This MacBook Pro (we must refer to it by its proper name) had a blown out/melted/busted up battery. It’s a design flaw and wouldn’t hold a charge, and according to the guys at the Genius Bar, having a battery like this around the house wasn’t safe. This was the first reason I ended up at the Apple Store. The second was that this MacBook Pro seemed to shut down the night before when I attempted a Snow Leopard install. I couldn’t get the screen to turn on. It just stayed black. Dark. Cold. This is also a design flaw. Turned out that the program was running, though it just didn’t seem that way. It’s common with the version of Snow Leopard I had.

So, I took my MacBook Pro into the Apple Store.

I was nervous after making my appointment because I told the girl on the phone, “I’ve never done this before.”

“Ugh,” she harrumphed. “Well, I can set up an appointment for you.” She sounded put out, even offended at my virginity.

I was afraid I’d walk in and they’d smell the PC on me. That they’d hand me a mint in the shape of the Apple logo and tell me to wash myself. To exorcise my PC demons. That I’d be laughed at for texting my new-found pen pal on a Sprint phone. I was concerned that the Genius Bar would be a bunch of douche computer geeks who were brainwashed by Steve Jobs and his black turtleneck to think they were better than everyone – especially PC users.

I was wrong. The store was alive. Bright. Warm. I was greeted by a kind young woman and told to hang out a bit, look around… that I was early and that someone would come find me. Seven minutes later, right at 6 p.m., a nice guy named Levi (not Johnston, sorry) came up to me.

“Hi. David, right?”

“Yep.”

“I’m Levi.”

“Johnston?”

“No. Sorry.”

I gave him the break down and he explained that these were problems, but no worries, they could be fixed. He ejected my copy of Snow Leopard and plugged in his hard drive and went to work installing the latest operating system. Then he replaced my battery for free. Then he ran software updates for me and we chatted about external hard drives and Safari versus Firefox and printers. I may have invited him and his wife over for dinner. After all, Levi was my friend.

During the longer installs, I perused the store and fell in love. The sweet, smooth interface of everything; it was gorgeous. Things were so clean and organized. It was an anal retentive’s Nirvana and I could not have been happier. I’ve never been one to buy into branding because I know how it works. But my God… I succumbed.

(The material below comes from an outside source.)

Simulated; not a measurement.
{"what": "Modifying a surface, as before an etch: added HF, on AlN(10-10), with one NH₂ on each top Al and one H on each top N", "coverage": "2 HF molecules in the cell, which is 2.2 per nm², or 1/3 for each (1×1) cell of the unreconstructed face", "series": "The coverage changes, through 1, 2, 4, 6 and 8 in the cell.", "method": "Plane-wave PAW DFT in our DFT code, with a smooth cutoff centred on 570 eV, a Γ-centred 2×2 mesh, a dipole correction, and Gaussian smearing of 0.02 eV, extrapolated to zero. Slabs and gases were relaxed in r²SCAN+rVV10. RPBE, rev-vdW-DF2 and HSE06 are single points on the r²SCAN+rVV10 structures and lattice, and of those only rev-vdW-DF2 has dispersion. The cell keeps the untreated lattice, so a modified layer can be strained. Energies have no zero-point, thermal or spin–orbit terms, and none is a barrier. Each slab's energy had a search for lower electronic states, spin-polarised ones included (a lighter one in HSE06). Each gas is the lowest of a few shapes, in each functional's own lowest spin, which needn't be the measured ground state.", "starting_surface": "Al₄₈H₃₆N₆₀, over 92.6 Å². The slab was cut from the bulk crystal, with 4 bilayers and the same ending on its back. That and the lowest 2 bilayers are held. The best arrangements from annealing with the learned potential PET-MAD-S were at most 0.01 eV lower in DFT.", "search": "Basin hopping with short anneals, on the learned potentials PET-MAD-XS and PET-MAD-S (1.6), which have no spin, tried 4,988 structures, with the added atoms on the surface, in its bonds and beneath it. The surface's own atoms could move, but none was added or lost. A structure didn't count if a molecule had come off (but for a hydride that hydrogen bonds hold), if two like added atoms had bonded, if one lay among the held atoms, or if it stood over 6 Å above the starting top. DFT calculated 16 of them and relaxed 11, with PET-MAD-S choosing the optimiser's steps. The lowest in this cell needn't be the real surface's form, nor one that it can reach.", "known_errors": "This surface's values haven't been checked against measurements. On elemental metals, r²SCAN+rVV10 overbound 14 measured adatoms by a mean 12% of their bonds (0.41 eV), and RPBE erred by 5%. Against nine measured enthalpies of reactions among main-group gases, the bare electronic energies were off by a mean 2% (0.16 eV) in r²SCAN+rVV10, 8% in RPBE, 5% in rev-vdW-DF2 and 2% in HSE06. Against four of tungsten's fluorides, which also lack spin–orbit coupling, r²SCAN+rVV10 overbound by a mean 7% (0.9 eV). Removal energies haven't been checked against measurements, and aren't etch rates. They can jump by several eV between coverages, with how well the hole heals. RPBE's removal energies can be far below the others'. In one test each on Si, TiN and HfO₂, relaxing the slabs in RPBE at its own volume raised them by 1, 5 and 19% (up to 0.65 eV), which closed under a fifth of that difference. A second search, twice as hard and from another seed, lowered the mean reaction energy by over 0.02 eV in none of 30 plain overlayers, and in 6 of 42 rebuilt layers, by up to 6% (and by 25% in one further case, on TaN). On the same structures and one k-point, VASP differed from our DFT code by a mean 1% in both 27 reaction energies (0.01 eV) and 13 removal energies (0.05 eV).", "lowest_structure_in_r²SCAN+rVV10": "The added atoms lie on the surface, and break none of its back bonds. Still whole: 0 of the 2 HF. Formed, and still on the surface: 2 NH₃.", "reaction_energies_eV (negative is downhill)": [{"reaction": "HF(g) → HF(surface, split or whole)", "mean_from_the_starting_surface": {"r²SCAN+rVV10": -1.86, "RPBE": -1.54, "rev-vdW-DF2": -1.73, "HSE06": -1.67}, "methods_on_its_sign": "they agree", "mean_from_1_to_2_in_the_cell": {"r²SCAN+rVV10": -1.87, "RPBE": -1.54, "rev-vdW-DF2": -1.73, "HSE06": -1.68}}], "taking_off_an_atom": {"about": "The energy to take one atom of the surface into the gas, alone or with ligands from within 5 Å. PET-MAD-S ranked up to 12 unlike atoms that have enough within that reach, and DFT relaxed what the easiest of those left behind. That had no further search, so each value is an upper bound on its reaction's energy in this cell. A lone atom was taken from a modified site. Bonds and moves are net changes, since a like atom can drop into the hole. Only these products were tried.", "from_this_surface": [{"leaves_as": "NH₃(g)", "its_unpaired_electrons_in_r²SCAN+rVV10": 0, "energy_eV": {"r²SCAN+rVV10": 2.79, "RPBE": 1.95, "rev-vdW-DF2": 2.54, "HSE06": 2.48}, "methods_on_the_sign": "they agree", "bonds_cut": {"Al–N": 1, "N–H": 1}, "its_ligands": "It had 2 of its 3 ligands, and took 1 from other atoms.", "atoms_tried": 6, "largest_move_of_the_rest_Å": 1.11}]}, "the_modified_layer": {"about": "All in r²SCAN+rVV10, as means over each group. For the surface's own atoms, two numbers are the values before and after the modification. Bonds are judged by distance. A back bond joins two of the starting surface's atoms, other than H and terminal groups, and counts as broken once it's 25% longer or another atom has gone into it. ICOHP (more negative for a stronger covalent bond, and not a bond energy) and the bond order ICOBI come from our DFT code's own, still provisional projection, and compare only between bonds of the same elements. Bader's charges are left out where their basins are in doubt. Löwdin's depend on the projection, and show only trends.", "added_atoms": [{"atoms": "2 F, bonded to 1 Al", "height_over_those_Å": 1.62, "Bader_charge_e": -0.9, "Löwdin_charge_e": -0.55, "F–Al": {"length_Å": 1.69, "ICOHP_eV": -7.37, "ICOBI": 0.57}}, {"atoms": "2 H, bonded to 1 N", "height_over_those_Å": -0.34, "Bader_charge_e": 0.42, "Löwdin_charge_e": 0.3, "H–N": {"length_Å": 1.027, "ICOHP_eV": -9.09, "ICOBI": 0.83}}], "lowest_and_highest_added_atom_over_the_starting_top_Å": [-0.94, 0.3], "mean_distance_to_the_nearest_like_added_atom_Å": {"H": 4.97, "F": 4.97}, "the_surface's_atoms": [{"atoms": "2 Al, bonded to 1 F of the added atoms", "rise_Å": -0.07, "Bader_charge_e": [2.51, 2.53], "change_of_Löwdin_charge_e": 0.12, "back_bonds_an_atom": {"before": 3.0, "kept": 3.0}, "kept_back_bonds": {"to": "N", "length_Å": [1.898, 1.877], "ICOHP_eV": [-5.41, -5.6], "ICOBI": [0.58, 0.596]}}, {"atoms": "2 N, bonded to 1 H of the added atoms", "rise_Å": 1.41, "Bader_charge_e": [-1.55, -1.13], "change_of_Löwdin_charge_e": 0.14}], "broken_back_bonds_in_the_cell": 0, "held_by_hydrogen_bonds_alone": {"NH₃": 2}}, "levels_eV": {"about": "The edges are the highest filled and lowest empty levels on the mesh, from the vacuum over the top face. The whole slab's are often states of its untreated back, so the upper half's take only levels with a third or more of their weight above about the starting slab's middle, and can jump by 1 eV or more as a level crosses that share. They are a thin slab's, which may be surface states, and aren't the bulk's ionisation energy or electron affinity.", "edges": {"r²SCAN+rVV10": {"before": {"whole_slab": [-5.29, -1.14], "upper_half": [-5.29, -1.14]}, "after": {"whole_slab": [-5.33, -1.33], "upper_half": [-5.33, -0.96]}}, "HSE06": {"before": {"whole_slab": [-5.93, -1.02], "upper_half": [-5.93, -1.02]}, "after": {"whole_slab": [-6.02, -1.25], "upper_half": [-6.02, -0.9]}}}, "rise_of_the_vacuum_level_over_the_held_atoms'_potential": {"r²SCAN+rVV10": 0.24, "RPBE": 0.24, "rev-vdW-DF2": 0.23, "HSE06": 0.27}}, "other_structures": {"others_that_r²SCAN+rVV10_relaxed_to_within_0.01_to_0.2_eV_a_cell": 4, "some_with_other_sites_or_bonds (which needn't be the next lowest)": [{"r²SCAN+rVV10_energy_above_this_one_eV_a_cell": 0.3, "added_atoms": "2 F bonded to 1 Al; 2 H bonded to 1 N. Broken bonds of the surface's own: 2."}]}, "structure": {"about": "Relaxed in r²SCAN+rVV10, in Cartesian Å, and without its 96 deepest atoms.", "cell": [[10.556, 0.0, 0.0], [-4.685, 8.773, 0.0], [0.0, 0.0, 34.0]], "added": ["H 1.68 4.95 16.34", "H 4.02 0.57 16.34", "F 8.25 1.02 15.09", "F 5.90 5.40 15.09"], "others": ["H 3.42 1.35 17.65", "H 1.08 5.73 17.65", "N 3.25 1.16 16.67", "N 0.91 5.54 16.67", "H 2.41 0.59 16.63", "H 0.07 4.98 16.63", "H 1.05 2.65 15.91", "H -1.29 7.03 15.91", "H 6.32 0.04 15.77", "H 3.98 4.43 15.77", "H -2.74 6.28 15.74", "H -0.40 1.89 15.74", "H 3.12 3.04 15.73", "H 0.78 7.43 15.73", "N 3.20 3.97 15.31", "N 0.86 8.35 15.31", "N 0.41 2.25 15.24", "N -1.94 6.64 15.24", "H 6.97 3.44 14.41", "H 4.63 7.82 14.40", "H 4.23 1.95 14.39", "H 1.88 6.34 14.39", "H 1.44 0.58 14.35", "H -0.91 4.97 14.35", "Al -2.14 7.29 13.56", "Al 0.20 2.90 13.56", "Al 0.61 8.74 13.56", "Al 2.95 4.35 13.56", "Al 8.02 1.45 13.48", "Al 5.68 5.84 13.48", "N 7.13 3.12 13.44", "N 4.79 7.51 13.44", "N 4.41 1.65 13.42", "N 2.06 6.03 13.42", "N 1.66 0.18 13.42", "N -0.68 4.57 13.42", "N -0.50 7.52 12.63", "N 1.84 3.13 12.63", "N 7.32 6.06 12.60", "N 9.66 1.68 12.60", "N 6.92 0.22 12.60", "N 4.58 4.60 12.60", "Al 2.73 1.47 12.59", "Al 0.39 5.86 12.59", "Al 5.46 2.95 12.59", "Al 3.12 7.33 12.59", "Al -2.34 4.41 12.58", "Al 0.00 0.03 12.58"]}, "run_times": ["r²SCAN+rVV10 relaxation of the starting surface in our DFT code, with other functionals' single points (144 atoms): 499 s on 16 vCPUs (AMD EPYC).", "r²SCAN+rVV10 relaxations of a gas in our DFT code, with other functionals' single points, 2 runs (2 to 4 atoms): 56 to 1,851 s each on 8 vCPUs (AMD EPYC).", "r²SCAN+rVV10 relaxations with the treatment undone, in our DFT code (144 atoms): 379 s on 16 vCPUs (Intel Xeon).", "HSE06 single points in our DFT code, from r²SCAN+rVV10's states, 2 runs (144 atoms): 369 to 1,021 s each on 32 vCPUs (Intel Xeon).", "basin hopping on the learned potentials PET-MAD-XS and PET-MAD-S (1.6), 2 runs (148 atoms): 2,125 to 2,182 s each on 16 vCPUs (AMD EPYC, Intel Xeon).", "r²SCAN+rVV10 relaxations of a coverage's candidates in our DFT code, with other functionals' single points (148 atoms): 1,306 s on 16 vCPUs (AMD EPYC).", "r²SCAN+rVV10 relaxations of the surfaces that products leave behind, in our DFT code, with other functionals' single points (144 atoms): 513 s on 16 vCPUs (Intel Xeon)."]}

I wanted to buy every last item in that store. I wanted a new MacBook Pro. I wanted a desktop. I wanted an iPhone 4G, an iPhone 3GS, an iTouch, an iPad, an iPod and the speakers to plug them into. I wanted cases for all of these things. I wanted to replace my lungs with MacBook Airs. I wanted my kidney to run on an iPhone just like I’m sure Steve Jobs’ does. I wanted to be a Mac.

And after I bought all these things and rewired my innards, I wanted to run down the street to The Gap and buy a black turtleneck. Just like Steve Jobs wears.

I might have a PC at work but at the end of the day, I’m coming home to my MacBook Pro and a closet of black turtlenecks.

You ask me, I’ll tell you: I am a motherfucking Mac.